In 1970, Edwards, a 51-year-old heavy-equipment operator, told Los Angeles police that he had killed six boys and girls over a 15-year period. He later told a Los Angeles County jailer that the real number of victims was closer to 18.
Police believe he buried the children near the freeway construction sites where he worked during California’s freeway-building boom of the 1950s and ‘60s. Each body they find gives them more information about his methods, which could help link him to other crimes.
Edwards hanged himself in a San Quentin State Prison cell in 1971. But before his death, he provided key details that led investigators to the site where he disposed of his first victim, 8-year-old Stella Darlene Nolan, who disappeared in 1953.
Her remains were discovered in Downey, under 8 feet of earth, near a bridge abutment under the 5 Freeway.
Mack, who moved to Los Angeles from Arkansas, also described killing Madison, a friend and classmate of his teenage son. He told detectives he used a bulldozer to dispose of the youth somewhere along the 23 Freeway in Thousand Oaks when the roadway was under construction.
“It was his intimate knowledge of these often desolate sites, where it was easy to dispose of a body with little danger of discovery, that I think allowed him to kill repeatedly,” said Det. Vivian Flores of the Los Angeles Police Department. “His work was a huge part of it. It was essential to his crimes.”
Flores would not divulge the exact location of the planned excavation or say when it would begin. But she did describe the site as a compaction hole.
Freeway engineers use compaction holes during construction to determine if the underlying soil can support the structures being built above them.
The description Edwards initially gave detectives was so broad it fit most parts of the freeway, which connects Thousand Oaks and Simi Valley. But after police went public with the long-forgotten cases last year, tips came in that helped them narrow the field considerably, Flores said.
A retired Caltrans engineer contributed a personal log containing notes with precise descriptions of the progress of the freeway construction.
“It had weather, the phase of construction and their locations,” Flores said. “It helped us correlate the time period when Roger went missing on Dec. 14, 1968, to what was going on” with the freeway’s construction.
It also helped confirm details of Madison’s killing and verified details that Edwards had mentioned, like getting his truck stuck in the mud as he buried the boy.
“The logs showed it was raining for the entire week before the murder, which would mean nobody was around at the site,” Flores said. “It also helped us pinpoint a location where construction was taking place.”

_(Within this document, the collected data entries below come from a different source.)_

Relaxed structures: Pnma GeS(001) on I-42d CuBSe2(101)

3 cells of GeS(001) on 4 of CuBSe2(101), with [100] along [010]; the film is strained by +1.7% and +0.3% in the plane and −1.6% along its normal. The learned potential PET-MAD placed the film on the substrate, for up to three pairs of terminations. DFT then relaxed up to 6 Å on each side of the interface, with the rest of the substrate held and the rest of the film rigid, and the same atoms of each slab alone.

The strained slab of Pnma GeS(001) alone (60 Ge and 60 S atoms), relaxed in r2SCAN+rVV10:
120
Lattice="-10.5466 0 0 0 -10.9908 0 0 0 35.84" pbc="T T F"
Ge -3.538 -9.186 6.91
Ge -3.538 -5.522 6.911
Ge -3.538 -1.859 6.91
S -5.611 -9.186 8.125
S -5.611 -5.522 8.125
S -5.611 -1.859 8.126
S -2.577 -7.355 8.196
S -2.577 -3.691 8.196
S -2.577 -0.027 8.196
Ge -0.135 -7.356 8.613
Ge -0.136 -3.693 8.612
Ge -0.136 -0.029 8.612
Ge -5.309 -7.354 9.723
Ge -5.309 -3.691 9.724
Ge -5.31 -0.027 9.724
S -0.378 -9.188 10.187
S -0.378 -5.524 10.187
S -0.378 -1.861 10.187
S -7.674 -7.356 10.252
S -7.674 -3.692 10.252
S -7.675 -0.029 10.252
Ge -2.774 -9.19 10.867
Ge -2.774 -5.526 10.867
Ge -2.774 -1.863 10.867
Ge -7.972 -9.188 11.839
Ge -7.971 -5.524 11.839
Ge -7.972 -1.861 11.839
S -2.417 -7.359 12.433
S -2.417 -3.695 12.433
S -2.417 -0.032 12.433
S -5.626 -9.189 12.52
S -5.625 -5.526 12.52
S -5.626 -1.862 12.52
Ge -0.059 -7.367 13.055
Ge -0.059 -3.703 13.055
Ge -0.059 -0.039 13.055
Ge -5.334 -7.36 14.103
Ge -5.334 -3.697 14.103
Ge -5.334 -0.033 14.103
S -0.351 -9.191 14.642
S -0.351 -5.527 14.642
S -0.351 -1.864 14.642
S -7.703 -7.348 14.694
S -7.703 -3.684 14.694
S -7.703 -0.021 14.694
Ge -2.717 -9.184 15.223
Ge -2.717 -5.521 15.223
Ge -2.717 -1.857 15.223
Ge -7.997 -9.178 16.278
Ge -7.997 -5.515 16.278
Ge -7.997 -1.851 16.278
S -2.427 -7.354 16.809
S -2.427 -3.69 16.809
S -2.427 -0.026 16.809
S -5.628 -9.184 16.857
S -5.628 -5.521 16.857
S -5.628 -1.857 16.857
Ge -0.059 -7.367 17.395
Ge -0.059 -3.703 17.395
Ge -0.059 -0.039 17.395
Ge -5.334 -7.36 18.443
Ge -5.334 -3.697 18.443
Ge -5.334 -0.033 18.443
S -0.351 -9.191 18.982
S -7.703 -7.348 19.034
S -0.351 -5.527 18.982
S -7.703 -3.684 19.034
S -0.351 -1.864 18.982
S -7.703 -0.021 19.034
Ge -2.717 -9.184 19.562
Ge -2.717 -5.521 19.562
Ge -2.717 -1.857 19.562
Ge -7.997 -9.178 20.618
Ge -7.997 -5.515 20.618
Ge -7.997 -1.851 20.618
S -2.427 -7.354 21.148
S -2.427 -3.69 21.148
S -2.427 -0.026 21.148
S -5.628 -9.184 21.197
S -5.628 -5.521 21.197
S -5.628 -1.857 21.197
Ge -0.059 -7.367 21.735
Ge -0.059 -3.703 21.735
Ge -0.059 -0.039 21.735
Ge -5.334 -7.36 22.783
Ge -5.334 -3.697 22.783
Ge -5.334 -0.033 22.783
S -0.351 -9.191 23.321
S -0.351 -5.527 23.321
S -0.351 -1.864 23.321
S -7.686 -7.357 23.418
S -7.686 -3.694 23.418
S -7.686 -0.03 23.418
Ge -2.698 -9.19 24
Ge -2.698 -5.527 24
Ge -2.698 -1.863 24
Ge -8.037 -9.189 24.987
Ge -8.037 -5.525 24.987
Ge -8.037 -1.862 24.987
S -2.397 -7.357 25.58
S -2.397 -3.693 25.58
S -2.397 -0.03 25.58
S -5.667 -9.176 25.704
S -5.667 -5.512 25.704
S -5.667 -1.848 25.704
Ge -0.038 -7.354 26.143
Ge -0.038 -3.691 26.143
Ge -0.038 -0.027 26.143
Ge -5.396 -7.345 27.277
Ge -5.396 -3.682 27.277
Ge -5.396 -0.018 27.277
S -0.349 -9.186 27.731
S -0.349 -5.523 27.731
S -0.349 -1.859 27.731
S -7.829 -7.351 27.751
S -7.829 -3.687 27.751
S -7.829 -0.023 27.751
Ge -8.843 -9.181 29.004
Ge -8.843 -5.517 29.004
Ge -8.843 -1.854 29.004

The interface (32 B, 32 Cu, 60 Ge, 60 S and 64 Se atoms), relaxed in r2SCAN+rVV10:
248
Lattice="-10.5466 0 0 0 -10.9908 0 0 0 56" pbc="T T F"
Se -8.588 -8.335 7.402
Se -3.314 -8.335 7.402
Se -5.951 -2.84 7.402
Se -0.678 -2.84 7.402
Cu -10.464 -9.468 7.672
Cu -5.19 -9.468 7.672
Cu -7.827 -3.973 7.672
Cu -2.554 -3.973 7.672
Cu -10.296 -7.067 8.454
Cu -5.023 -7.067 8.454
Cu -7.66 -1.572 8.454
Cu -2.386 -1.572 8.454
Se -6.666 -10.48 9.004
Se -1.393 -10.48 9.004
Se -9.303 -4.985 9.004
Se -4.029 -4.985 9.004
B -7.97 -8.834 9.303
B -2.696 -8.834 9.303
B -5.333 -3.339 9.303
B -0.06 -3.339 9.303
Se -6.838 -7.171 9.931
Se -1.565 -7.171 9.931
Se -9.474 -1.675 9.931
Se -4.201 -1.675 9.931
B -10.544 -10.966 10.501
B -5.271 -10.966 10.501
B -7.907 -5.471 10.501
B -2.634 -5.471 10.501
Se -9.243 -9.391 10.868
Se -3.97 -9.391 10.868
Se -6.607 -3.896 10.868
Se -1.334 -3.896 10.868
Cu -5.276 -7.581 11.657
Cu -0.003 -7.581 11.657
Cu -7.912 -2.085 11.657
Cu -2.639 -2.085 11.657
Se -8.985 -5.902 12.232
Se -3.711 -5.902 12.232
Se -6.348 -0.406 12.232
Se -1.075 -0.406 12.232
Cu -7.91 -9.706 12.807
Cu -2.637 -9.706 12.807
Cu -5.273 -4.21 12.807
Cu 0 -4.21 12.807
Se -6.592 -7.899 13.599
Se -1.318 -7.899 13.599
Se -9.228 -2.403 13.599
Se -3.955 -2.403 13.599
B -7.91 -6.325 13.964
B -2.637 -6.325 13.964
B -5.273 -0.83 13.964
B 0 -0.83 13.964
Se -9.472 -10.131 14.542
Se -4.198 -10.131 14.542
Se -6.835 -4.635 14.542
Se -1.562 -4.635 14.542
B -5.273 -8.44 15.12
B 0 -8.44 15.12
B -7.91 -2.945 15.12
B -2.637 -2.945 15.12
Se -9.228 -6.867 15.485
Se -3.955 -6.867 15.485
Se -6.592 -1.372 15.485
Se -1.318 -1.372 15.485
Cu -7.91 -10.556 16.277
Cu -2.637 -10.556 16.277
Cu -5.273 -5.06 16.277
Cu 0 -5.06 16.277
Se -6.348 -8.865 16.855
Se -1.075 -8.865 16.855
Se -8.985 -3.37 16.855
Se -3.712 -3.37 16.855
Cu -7.91 -7.175 17.434
Cu -2.637 -7.175 17.434
Cu -5.273 -1.68 17.434
Cu 0 -1.68 17.434
Se -9.228 -10.864 18.225
Se -3.955 -10.864 18.225
Se -6.592 -5.369 18.225
Se -1.318 -5.369 18.225
B -5.273 -9.291 18.59
B 0 -9.291 18.59
B -7.91 -3.795 18.59
B -2.637 -3.795 18.59
Se -9.472 -7.601 19.169
Se -4.198 -7.601 19.169
Se -6.835 -2.105 19.169
Se -1.562 -2.105 19.169
B -5.281 -5.896 19.734
B -0.01 -5.902 19.743
B -7.921 -0.422 19.739
B -2.652 -0.411 19.733
Se -6.603 -9.84 20.112
Se -1.348 -9.831 20.103
Se -9.217 -4.353 20.134
Se -3.983 -4.323 20.107
Cu -0.011 -2.557 20.927
Cu -7.919 -8.043 20.978
Cu -2.696 -8.048 21.003
Cu -5.318 -2.536 20.968
Se -6.358 -6.286 21.447
Se -1.116 -6.301 21.443
Se -3.725 -0.819 21.447
Se -8.972 -0.872 21.463
Cu -0.079 -10.276 22.036
Cu -5.358 -10.218 22.102
Cu -2.776 -4.722 22.092
Cu -7.928 -4.612 22.16
Se -9.431 -8.387 22.734
Se -1.44 -2.889 22.768
Se -4.112 -8.373 22.877
Se -6.568 -2.843 22.955
B -2.608 -1.151 23.139
B -5.329 -6.634 23.211
B -0.052 -6.647 23.171
B -7.929 -1.259 23.231
B -7.72 -8.752 23.555
B -2.359 -8.723 23.686
B -10.313 -3.253 23.703
Se -6.918 -10.559 23.885
Se -1.544 -10.543 23.898
Se -9.505 -5.06 23.926
Se -4.163 -5.118 23.969
B -5.105 -3.278 24.405
Se -6.86 -7.221 24.464
Se -1.338 -7.296 24.615
Se -9.331 -1.803 24.627
Se -3.795 -1.734 24.669
Ge -4.912 -10.582 26.41
Ge -4.827 -7.203 26.542
Ge -5.275 -3.423 26.554
S -3.142 -3.477 27.521
S -6.099 -1.503 27.534
S -6.108 -5.292 27.564
S -2.888 -10.704 27.721
S -5.958 -8.851 27.94
S -2.834 -7.066 27.91
Ge -8.349 -8.855 28.104
Ge -8.585 -5.213 28.161
Ge -8.585 -1.537 28.175
Ge -3.315 -1.57 29.176
Ge -3.324 -5.217 29.315
Ge -3.232 -8.921 29.394
S -8.229 -10.709 29.725
S -8.252 -7.016 29.726
S -8.236 -3.385 29.717
S -0.87 -8.909 29.845
S -0.938 -5.164 29.805
S -0.943 -1.596 29.761
Ge -5.841 -10.719 30.376
Ge -5.852 -7.042 30.382
Ge -5.845 -3.382 30.395
Ge -0.617 -10.759 31.378
Ge -0.618 -7.031 31.383
Ge -0.629 -3.37 31.388
S -6.205 -8.883 31.936
S -2.974 -10.731 32.034
S -2.975 -7.047 32.026
S -6.208 -5.199 31.965
S -2.984 -3.382 32.037
S -6.205 -1.564 31.961
Ge -8.565 -8.891 32.563
Ge -8.565 -5.228 32.563
Ge -8.565 -1.564 32.563
Ge -3.29 -8.885 33.611
Ge -3.29 -5.221 33.611
Ge -3.29 -1.558 33.611
S -8.273 -10.716 34.149
S -8.273 -7.052 34.149
S -8.273 -3.389 34.149
S -0.92 -8.873 34.202
S -0.92 -5.209 34.202
S -0.92 -1.545 34.202
Ge -5.906 -10.709 34.73
Ge -5.906 -7.045 34.73
Ge -5.906 -3.382 34.73
Ge -0.627 -10.703 35.785
Ge -0.627 -7.04 35.785
Ge -0.627 -3.376 35.785
S -6.197 -8.879 36.316
S -6.197 -5.215 36.316
S -6.197 -1.551 36.316
S -2.995 -10.709 36.365
S -2.995 -7.046 36.365
S -2.995 -3.382 36.365
Ge -8.565 -8.891 36.902
Ge -8.565 -5.228 36.902
Ge -8.565 -1.564 36.902
Ge -3.29 -8.885 37.95
Ge -3.29 -5.221 37.95
Ge -3.29 -1.558 37.95
S -8.273 -10.716 38.489
S -0.92 -8.873 38.541
S -8.273 -7.052 38.489
S -0.92 -5.209 38.541
S -8.273 -3.389 38.489
S -0.92 -1.545 38.541
Ge -5.906 -10.709 39.069
Ge -5.906 -7.045 39.069
Ge -5.906 -3.382 39.069
Ge -0.627 -10.703 40.125
Ge -0.627 -7.04 40.125
Ge -0.627 -3.376 40.125
S -2.995 -10.709 40.704
S -6.197 -8.879 40.656
S -2.995 -7.046 40.704
S -6.197 -5.215 40.656
S -2.995 -3.382 40.704
S -6.197 -1.551 40.656
Ge -8.565 -8.891 41.242
Ge -8.565 -5.228 41.242
Ge -8.565 -1.564 41.242
Ge -3.29 -8.885 42.29
Ge -3.29 -5.221 42.29
Ge -3.29 -1.558 42.29
S -8.273 -10.716 42.828
S -8.273 -7.052 42.828
S -8.273 -3.389 42.828
S -0.938 -8.882 42.925
S -0.938 -5.218 42.925
S -0.938 -1.555 42.925
Ge -5.925 -10.715 43.507
Ge -5.925 -7.051 43.507
Ge -5.925 -3.388 43.507
Ge -0.587 -10.714 44.495
Ge -0.587 -7.05 44.495
Ge -0.587 -3.387 44.495
S -6.227 -8.882 45.088
S -6.227 -5.218 45.088
S -6.227 -1.555 45.088
S -2.957 -10.7 45.212
S -2.957 -7.037 45.212
S -2.957 -3.373 45.212
Ge -8.585 -8.879 45.651
Ge -8.585 -5.216 45.651
Ge -8.585 -1.552 45.651
Ge -3.228 -8.87 46.784
Ge -3.228 -5.206 46.784
Ge -3.228 -1.543 46.784
S -8.275 -10.711 47.238
S -8.275 -7.047 47.238
S -8.275 -3.384 47.238
S -0.795 -8.875 47.259
S -0.795 -5.212 47.259
S -0.795 -1.548 47.259
Ge -10.328 -10.706 48.511
Ge -10.328 -7.042 48.511
Ge -10.328 -3.379 48.511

The detectives’ next step was to use cadaver dogs. Two sets of search dogs brought in at different times homed in on the same patch of ground next to the freeway, Flores said.
Detectives also got positive readings when they tested soil in a machine that identifies chemicals found in decomposing human remains. They also used ground-penetrating radar, which showed an anomaly adjacent to the locations where the dogs had reacted.

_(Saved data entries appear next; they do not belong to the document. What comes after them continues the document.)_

Cu 4.563 8.997 7.707
Cu 7.397 8.995 7.708
Cu 10.542 8.988 7.713
O 5.975 0.001 8.656
O 2.984 2.989 8.651
O 8.967 2.991 8.653
O 5.98 5.982 8.652
O 11.962 5.983 8.652
O 2.992 8.972 8.655
O 8.968 8.971 8.656
O 11.957 11.963 8.655
Cu 2.983 1.487 9.713
Cu 5.978 1.505 9.71
Cu 8.969 1.488 9.714
Cu 11.959 1.503 9.708
Cu 2.985 4.491 9.708
Cu 5.98 4.481 9.716
Cu 8.97 4.493 9.71
Cu 11.96 4.482 9.714
Cu 2.989 7.469 9.715
Cu 5.978 7.486 9.708
Cu 8.969 7.469 9.718
Cu 11.961 7.485 9.71
Cu 2.986 10.476 9.71
Cu 5.977 10.463 9.717
Cu 8.969 10.476 9.71
Cu 11.958 10.46 9.715
O 0.073 2.994 10.785
O 5.948 2.992 10.784
O 2.956 5.971 10.775
O 8.998 5.973 10.786
O 5.953 8.973 10.809
O 11.924 8.973 10.804
O 3.006 11.961 10.79
O 8.967 11.961 10.789
Cu 7.472 2.909 11.804
Cu 10.532 2.926 11.821
Cu 4.453 5.972 11.824
Cu 7.49 5.954 11.83
Cu 1.528 2.874 11.895
Cu 4.484 2.877 11.887
Cu 1.494 5.98 11.872
Cu 10.479 5.952 11.87
Cu 7.447 8.921 11.877
Cu 1.464 8.951 11.863
Cu 4.458 8.964 11.886
Cu 10.41 8.961 11.863
Cu 4.456 11.934 11.925
Cu 7.518 11.916 11.914
Cu 1.52 11.951 11.867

The upcoming operation may take more than a week and is likely to include several dozen law enforcement and forensics personnel from agencies including the LAPD, Pasadena police, Los Angeles County and Ventura County sheriff’s departments, Caltrans and the FBI. Forensic scientists from as far away as the Oak Ridge National Laboratory in Tennessee also will be on hand.
The effort to reconstruct what happened on the 23 Freeway began several years ago, prompted by the determined and enterprising work of Pasadena author Weston DeWalt.
He was researching the 1957 disappearance of 8-year-old Tommy Bowman in the Arroyo Seco when he made the link between a sketch in a police file of a man seen following the boy to a newspaper photo he had seen of Edwards being led into a courtroom in handcuffs.
In 2006, DeWalt interviewed Edwards’ widow and other relatives. A family member showed him a letter from Edwards to his wife, Mary, written when he was on death row.
“I was going to add one more to the first statement” to the LAPD, he wrote, “and that was the Tommy Bowman boy that disappeared in Pasadena. But I felt I would really make a mess of that one so I left him out of it.”
Last year, the LAPD, Pasadena and Torrance police, the state Department of Justice and the Los Angeles County Sheriff’s Department went public with their investigation into the decades-old child murders.
The first of the six killings Edwards confessed to was Nolan’s in 1953. He snatched her from a Norwalk refreshment stand where her mother worked. Days after he confessed, police found the girl’s remains near the freeway abutment in Downey.
Edwards told police that three years later he killed his 11-year-old sister-in-law and her 13-year-old friend.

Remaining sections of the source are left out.